I have several times taught a course on folklore, pop culture, the fantasy genre, and social justice. The course has included some combination of sites in England, Wales, and Scotland. Here are some examples of the hands-on and immersive activities from these courses:
- mining UK museums for evidence of both British colonialism and the various forms of resistance to it;
- visiting the Warner Brothers Harry Potters Studios Experience in Watford, England, with a critical eye on how it (further) commercializes the novels and films and how the Harry Potter phenomenon culls from British folklore traditions;
- a tour of east London street art led by a former street artist, followed by a workshop in the creation of street art;
- staying overnight in a Scottish castle and learning about its history and the family folklore from the current occupants;
- intensive lessons in the languages of the Celtic Fringe (Welsh, Cornish, Manx, and/or Scots Gaelic) paired with consideration of the experiences of the internally colonized peoples in the UK;
- touring Blackfriars Kirkyard (cemetery) in Edinburgh, Scotland – it is both the scene of mass grave-robbings that provided cadavers for early university anatomy courses and the site of many graves of people with suspiciously Harry Potter-ish names;
- visiting Neolithic sites (standing stones, stone circles, cairns, etc.);
- spending an afternoon of individual contemplation, reflection, writing/sketching, etc. in the ruins of Tintern Abbey in rural Wales; and
- meeting with members of various immigrant, queer, working-class, and religious minority groups in the UK to learn about their organizations, practices, and the social stigmas they face.
I have also been developing new course concepts for Eastern Europe (Czech Republic, Slovak Republic, and Romania) and the Canadian Maritimes (New Brunswick, Nova Scotia, and Prince Edward Island).

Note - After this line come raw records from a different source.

# Approximate values from a learned model for materials that may not exist (not first-principles results)

KSi3P2 (C2/m), at a temperature of 300 K | ML-r2SCAN+rVV10 | phonon thermal conductivity of the isotopically pure crystal: 5.5 W/mK
RbUSbO6 (P41), temperature: 300 | ML-r²SCAN | κ_L (avg., isotopically pure, 300 K, r2SCAN-BTE): 1.23 W/mK
X1-LSO, at a temperature of 300 K | ML-r²SCAN | phonon thermal conductivity of the isotopically pure crystal: 3.3 W/mK
Sc3AsO6 (R-3) | ML-r²SCAN | κ_L (avg., isotopically pure, 300 K, r2SCAN-BTE): 5.9 W/mK
ordered Ga0.5Sc0.5N (P3m1) | ML-r²SCAN | κ_L (avg., isotopically pure, 300 K, r2SCAN-BTE): 40 W/mK
Gd8Ga7BO24 (Pmmm), at 300 K | ML-r²SCAN | phonon thermal conductivity of the isotopically pure crystal: 3.4 W/mK
RaGeB2Se6 (P42/mmc), at a temperature of 300 K | ML-r²SCAN | phonon thermal conductivity of the isotopically pure crystal: 1.02 W/mK
Mg3PN (Pm-3m) | ML-r2SCAN+rVV10 | κ_L (avg., isotopically pure, 300 K, r2SCAN-BTE): 10.6 W/mK
Ba2Y(CO3)2F3 (Pbcn), at a temperature of 300 K | ML-r²SCAN | phonon thermal conductivity of the isotopically pure crystal: 1.53 W/mK
Ca4GeP4 (P42/nmc), at 300 K | ML-r²SCAN | phonon thermal conductivity of the isotopically pure crystal: 4.0 W/mK
AgCuZnF6 (C2/c), at a temperature of 300 K | ML-r2SCAN+U | phonon thermal conductivity of the isotopically pure crystal: 2.21 W/mK
AlTaO4 (Imma), at 300 K | ML-r2SCAN+U | phonon thermal conductivity of the isotopically pure crystal: 15.4 W/mK
BaMnGe2O6 (C2/c), at a temperature of 300 K | ML-r2SCAN+U | phonon thermal conductivity of the isotopically pure crystal: 3.8 W/mK
Ca5In2Te6 (R-3m) | ML-r²SCAN | κ_L (avg., isotopically pure, 300 K, r2SCAN-BTE): 1.81 W/mK
LiAcFeH6 (F-43m), temperature: 300 | ML-r²SCAN | κ_L (avg., isotopically pure, 300 K, r2SCAN-BTE): 3.7 W/mK
AgCd2GaO4 (I-42m), at a temperature of 300 K | ML-r²SCAN | phonon thermal conductivity of the isotopically pure crystal: 1.13 W/mK
Y7Te6As3Pd5 (P-421m), at 300 K | ML-r²SCAN | phonon thermal conductivity of the isotopically pure crystal: 1.18 W/mK
Zn3MoN4 (C2/m), at a temperature of 300 K | ML-r²SCAN | phonon thermal conductivity of the isotopically pure crystal: 12.4 W/mK
Cu2PdGeSe2S2 (Pmn21), at a temperature of 300 K | ML-r²SCAN | phonon thermal conductivity of the isotopically pure crystal: 4.2 W/mK
CoLaO3 (P6322) | ML-r²SCAN | κ_L (avg., isotopically pure, 300 K, r2SCAN-BTE): 5.5 W/mK
FeSe (I4/mmm), at 300 K | ML-r2SCAN+rVV10 | phonon thermal conductivity of the isotopically pure crystal: 5.6 W/mK
Ge3TiO8 (P1), at a temperature of 300 K | ML-r²SCAN | phonon thermal conductivity of the isotopically pure crystal: 6.2 W/mK
Sr2InSiP (P3c1), at a temperature of 300 K | ML-r2SCAN+rVV10 | phonon thermal conductivity of the isotopically pure crystal: 3.05 W/mK
MgAlInGa6Se12 (P1) | ML-r2SCAN+rVV10 | κ_L (avg., isotopically pure, 300 K, r2SCAN-BTE): 0.90 W/mK
CuGaAuO4 (P21/m), at 300 K | ML-r²SCAN | phonon thermal conductivity of the isotopically pure crystal: 12.0 W/mK
Zr6Nb9In3O20 (P6/mmm), at 300 K | ML-r²SCAN | phonon thermal conductivity of the isotopically pure crystal: 6.2 W/mK
NaBi3O2(AsO4)2 (Pccm), at a temperature of 300 K | ML-r²SCAN | phonon thermal conductivity of the isotopically pure crystal: 1.19 W/mK
CaBi2ZrS6 (P21/c), at a temperature of 300 K | ML-r²SCAN | phonon thermal conductivity of the isotopically pure crystal: 1.20 W/mK
NaAs4N7 (Pnma), at a temperature of 300 K | ML-r²SCAN | phonon thermal conductivity of the isotopically pure crystal: 6.2 W/mK
PrMg2TlSe5 (Cc) | ML-r2SCAN+rVV10 | κ_L (avg., isotopically pure, 300 K, r2SCAN-BTE): 0.65 W/mK
Nd2AlS3N (I4mm), at a temperature of 300 K | ML-r²SCAN | phonon thermal conductivity of the isotopically pure crystal: 3.5 W/mK
AgUSe3 (R-3), at 300 K | ML-r²SCAN | phonon thermal conductivity of the isotopically pure crystal: 0.74 W/mK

ML-RPBE predicts that the Sc$_4$Si$_3$(100) surface in I$\bar{4}$3d has a N adsorption energy (RPBE) of -1.93 eV. ML-r²SCAN+rVV10 predicts that C$_{15}$H$_{14}$O$_4$ in P$\bar{1}$ has an estimated energy band gap of 2.81 eV. ML-r²SCAN+rVV10 predicts that F$_6$O$_{10}$OsSi$_3$W$_2$ in C2/c has an estimated energy band gap of 0.67 eV. ML-r²SCAN predicts that the Pt host with As solute at T = 900 K has a free energy change per solute atom on segregation from the bulk to grain boundaries of -0.65 eV. ML-HSE06 on a learned potential's paths gives Ge diffusion via vacancies in As$_2$Au$_4$Ge in R$\bar{3}$m (ion charge: 2, path: the easiest) a migration barrier of 1.11 eV. ML-RPBE predicts that the AlLa$_6$Te$_5$(01$\bar{1}$4) surface in P$\bar{3}$m1 has a H adsorption energy (RPBE) of -0.36 eV. ML-r²SCAN and HSE06 gives LAMOX in P$\bar{1}$ an ε$_s$ of 19.9. ML-r²SCAN predicts that the Er(IO$_3$)$_3$·2H$_2$O(11$\bar{1}$) surface in P$\bar{1}$ has a surface formation energy of 0.32 J m-2. ML-r²SCAN+rVV10 predicts that amorphous Si-Ba-Al-Zr-O (cation ratio Si:Ba:Al:Zr = 53:19:17:11) (remark: a learned potential made the glass) has a ΔE$_{form}$ of -3.19 eV per atom. ML-r²SCAN predicts that an amorphous SiO$_2$/HfO$_2$ gate stack with 75% Ti–25% Ra oxide dipole layer (remark: a learned potential made the glass; this method failed a lab check; the HfO2 is largely crystalline) has a Vth change of -0.479 V. ML-r²SCAN+D4 gives yttrium phosphide in P6$_3$mc a bulk modulus B$_0$ of 71 GPa. ML-r²SCAN gives amorphous gallium-germanium-selenium (24 at.% Ga, 37 at.% Ge and 39 at.% Se) (remark: a learned potential made the glass) an ε(0) of 17.9. ML-r²SCAN+rVV10 gives FO$_4$ReV in P$\bar{1}$ a bulk modulus B$_0$ of 138 GPa. ML-r²SCAN, quasi-harmonic to first order predicts that Fe$_6$NNi$_2$ in P4/mmm has a r²SCAN orientation-averaged coefficient of linear thermal expansion at 300 K of 11.2 ppm/°C. ML-r²SCAN+rVV10 gives AgRbSe$_3$U in Cmcm a conduction-band effective mass of 4.2 m0. ML-HSE06 + SOC gives the Zn$_{0.75}$Mg$_{0.25}$S$_{0.5}$Se$_{0.5}$/Ga$_{0.5625}$Al$_{0.4375}$As heterojunction, coherently strained to (001)-oriented GaAs (remark: this method failed a lab check) a conduction-band offset (second layer minus the first layer) of 0.27 eV. ML-r²SCAN predicts that As$_2$CsLuO$_7$ in C2 has a m$_h$* of 4.8 m0. ML-r²SCAN predicts that InAs (110) covered by Gd$_3$Si$_5$ has an interface energy E$_{int}$ of -0.14 J m-2. ML-r²SCAN predicts that amorphous SiO2/HfO2 with an oxide layer of 75% Yb and 25% Al (remark: a learned potential made the glass; this method failed a lab check; the HfO2 is largely crystalline) has a Vth change of -0.186 V. ML-r²SCAN predicts that CsBa3SiS3 in Pban has a shear modulus G of 15.4 GPa. ML-PBEsol gives GeTe$_5$Y$_6$ in P$\bar{3}$m1 a shear modulus G of 34.9 GPa. ML-r²SCAN+U predicts that V2Cl3F in C2/m (at 300 K) has an isotopically pure lattice thermal conductivity of 7.4 W/m·K. ML-r²SCAN with hybrid band edges gives amorphous In0.8Tm0.2O1.5 on GaAs (remark: a learned potential made the glass; this method failed a lab check; 4f levels left out) a conduction band offset (insulator relative to the semiconductor) of -0.90 eV. ML-r²SCAN+rVV10 gives bilayer CdF(OH) (remark: this method failed a lab check) a work of separation of 0.547 J m-2.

Within ML-HSE06+D3, C12P4N12BrF31 (P1) is found to have a predicted band gap of 5.43 eV.

LiMnGePo4 (Imma) was studied in ML-HSE06, where its predicted band gap equals 0.00 eV.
formula & symmetry & theory & lattice vibrational free energy at 50 K [meV atom⁻¹] \\
\hline
alpha-UO2(OH)2 & - & ML-r²SCAN+rVV10 & 136 \\
BaSc6InCuS18 & Pna21 & ML-r²SCAN+rVV10 & 41 \\
Co2Ge3O8 & C2/m & ML-r²SCAN+U & 76 \\
GeB & Cmcm & ML-DFT-r2SCAN & 75 \\
C4Li4O4Ti2 & P21/c & ML-r²SCAN+rVV10 & 87 \\
Nb4Fe2N & Fd-3m & ML-DFT-r2SCAN & 44 \\
KSr3SbO6 & R-3c & ML-DFT-r2SCAN & 52 \\
AcThPaO6 & P-1 & ML-DFT-r2SCAN & 54 \\
FeCa & P4/mmm & ML-DFT-r2SCAN & 27 \\
AgLa4AlSe8 & P-42m & ML-r²SCAN+rVV10 & 24 \\
RbMgF3 & P63/mcm & ML-r²SCAN+U & 47 \\
Sc2BeBiSb & Cmc21 & ML-r²SCAN+rVV10 & 36 \\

compound  theory  specific mass [g/cm^3]
amorphous Al$_{2}$O$_{3}$-SiO$_{2}$-Y$_{2}$O$_{3}$ (molar ratio 29.1:50.7:20.1)  an ML model of a learned potential  3.36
## ScIr₃ in Pmmn
ML-r2SCAN meta-GGA results
least unscreened plasma energy over polarisations: 3.14 eV

## Y₂NbSn₆ in Cmmm
ML-r2SCAN meta-GGA results
least unscreened plasma energy over polarisations: 2.39 eV

## La₃Ni₂Mo₂Ge₄ in Immm
ML-r2SCAN meta-GGA results
least unscreened plasma energy over polarisations: 1.63 eV

## RhPdGe₂ in Immm
ML-r2SCAN meta-GGA results
least unscreened plasma energy over polarisations: 2.90 eV

## YGaAl₄ in Immm
ML-r2SCAN meta-GGA results
least unscreened plasma energy over polarisations: 5.30 eV

## CaZr₄Lu₅ in Immm
ML-r2SCAN meta-GGA results
least unscreened plasma energy over polarisations: 1.57 eV

## BaPt₂InSi in Pmm2
ML-r2SCAN meta-GGA results
least unscreened plasma energy over polarisations: 3.22 eV

## Y₆NpGa₃BiPd₃ in P3m1
ML-r2SCAN meta-GGA results
least unscreened plasma energy over polarisations: 1.38 eV

## Fe₆TaZn₅ in Immm
ML-r2SCAN meta-GGA results
least unscreened plasma energy over polarisations: 2.71 eV

## Mn2Pt5Ga in Pbam
ML-r2SCAN meta-GGA results
least unscreened plasma energy over polarisations: 3.33 eV

## Y₆ZnIn₅ in Cmmm
ML-r2SCAN meta-GGA results
least unscreened plasma energy over polarisations: 3.03 eV

## Pt₄Mn₃Ga₂ in C2/m
ML-r2SCAN meta-GGA results
least unscreened plasma energy over polarisations: 3.11 eV

## VY2B2 in Cmmm
ML-r2SCAN meta-GGA results
least unscreened plasma energy over polarisations: 2.45 eV

## Tb5Au2Sb in I4/mcm
ML-r2SCAN meta-GGA results
least unscreened plasma energy over polarisations: 2.06 eV

## Ta₂VMn₃ in Imma
ML-r2SCAN meta-GGA results
least unscreened plasma energy over polarisations: 3.83 eV

## Ca₃CuSi₃C₆ in Cm
ML-r2SCAN meta-GGA results
least unscreened plasma energy over polarisations: 1.20 eV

ML-r2SCAN+rVV10 predicts that the tungsten disilicide (101) (I4/mmm)/calcium stannate (0001) (R3̄) interface (remark: this method failed a lab check) has a W_sep of 0.54 J/m2. ML-r2SCAN+rVV10 gives Fm-3m Pt(111) on Pmn21 Cu3PSe4(110) (remark: this method failed a lab check) a W_sep of 1.68 J/m2. ML-r2SCAN+rVV10 gives the yttrium monoselenide (100) (Fm3̄m)/aluminum arsenide (110) (F4̄3m) interface (remark: this method failed a lab check) a W_sep of 0.97 J/m2. ML-r2SCAN+rVV10 gives Pm-3m LaPb3(111) on Fm-3m NaCl(100) (remark: this method failed a lab check) a W_sep of 0.37 J/m2. ML-r2SCAN+rVV10 gives the barium hexafluorostannate (101̄0) (R3̄)/gallium arsenide (100) (F4̄3m) interface (remark: this method failed a lab check) a W_sep of 0.40 J/m2. ML-r2SCAN+rVV10 gives the titanium aluminide (101) (P4/mmm)/yttrium orthoaluminate (001) (Pnma) interface (remark: this method failed a lab check) a W_sep of 2.01 J/m2. ML-r2SCAN+rVV10 predicts that the platinum diselenide (0001) (P3̄m1)/ScNiBi(110) (F4̄3m) interface (remark: this method failed a lab check) has a W_sep of 1.03 J/m2. ML-r2SCAN+rVV10 gives the titanium monoboride (101) (Pnma)/zirconia(111̄) (P2₁/c) interface (remark: this method failed a lab check) a W_sep of 2.47 J/m2. ML-r2SCAN+rVV10 gives I-42d ZnGeP2(110) on Fd-3m MgAl2O4(110) (remark: this method failed a lab check) a W_sep of 1.22 J/m2. ML-r2SCAN+rVV10 gives the nickel antimonide (101̄0) (P6₃/mmc)/aluminum(111) (Fm3̄m) interface, coincidence cell 3 (remark: this method failed a lab check) a W_sep of 1.52 J/m2. ML-r2SCAN+rVV10 gives the praseodymium hexaboride (111) (Pm3̄m)/lithium peroxide (0001) (P6₃/mmc) interface (remark: this method failed a lab check) a W_sep of 4.26 J/m2. ML-r2SCAN+rVV10 gives Fm-3m BaO(100) on P-31m SrSb2O6(11-20) (remark: this method failed a lab check) a W_sep of 1.33 J/m2. ML-r2SCAN+rVV10 gives the lanthanum oxyselenide (0001) (P3̄m1)/chrome carbide (001) (Pnma) interface (remark: this method failed a lab check) a W_sep of 2.06 J/m2. ML-r2SCAN+rVV10 gives Imm2 Cu2GeTe3(101) on Fm-3m PbS(110), fit 3 (remark: this method failed a lab check) a W_sep of 0.68 J/m2. ML-r2SCAN+rVV10 gives the cadmium chloride (0001) (R3̄m)/silicon(100) (Fd3̄m) interface (remark: this method failed a lab check) a W_sep of 0.24 J/m2. ML-r2SCAN+rVV10 predicts that the bismuth diselenide (101̄) (C2/m)/Li₂CeP₂(0001) (P3̄m1) interface (remark: this method failed a lab check) has a W_sep of 0.77 J/m2. ML-r2SCAN+rVV10 predicts that the VIr₃(100) (Pm3̄m)/neodymium orthoborate (101) (Pnma) interface (remark: this method failed a lab check) has a W_sep of 1.48 J/m2. ML-r2SCAN+rVV10 gives P4/mmm TaRu(101) on Cmcm DyCl3(010) (remark: this method failed a lab check) a W_sep of 0.49 J/m2. ML-r2SCAN+rVV10 predicts that the KNdS₂(101̄4) (R3̄m)/bismuth oxytelluride (103) (I4/mmm) interface (remark: this method failed a lab check) has a W_sep of 0.76 J/m2. ML-r2SCAN+rVV10 predicts that Fm-3m Au(111) on Immm Na2PtO2(001), fit 2 (remark: this method failed a lab check) has a W_sep of 0.81 J/m2. ML-r2SCAN+rVV10 gives the ruthenium diarsenide (010) (Pnnm)/potassium tetrachloropalladate(II) (100) (P4/mmm) interface (remark: this method failed a lab check) a W_sep of 0.17 J/m2. ML-r2SCAN+rVV10 predicts that R-3m Ba3Nb2O8(0001) on Pnma SrIn2O4(001) (remark: this method failed a lab check) has a W_sep of 0.87 J/m2. ML-r2SCAN+rVV10 gives the ScPt₃(111) (Pm3̄m)/Sr₂Sn(001) (Pnma) interface (remark: this method failed a lab check) a W_sep of 2.08 J/m2. ML-r2SCAN+rVV10 gives Fm-3m Ar(110) on Pnnm Ti2Se(100) (remark: this method failed a lab check) a W_sep of 0.22 J/m2.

My own study abroad experience was in Iceland, and it was a hugely transformative part of my education. I never believed it would be possible for me to participate, but there are numerous opportunities and many sources of funding available. I strongly encourage every student to study abroad!
In the course of my work in global learning at the University of Oregon, Cal Poly, and Gustavus Adolphus College, I have also engaged in site visits, faculty/staff seminars, program-development travel, and other related work in these countries: Canada, England, Finland, France, Germany, Hungary, Iceland, India, Italy, Luxembourg, Mexico, the Netherlands, Norway, Portugal, Scotland, Sri Lanka, Sweden, Tunisia, and Wales.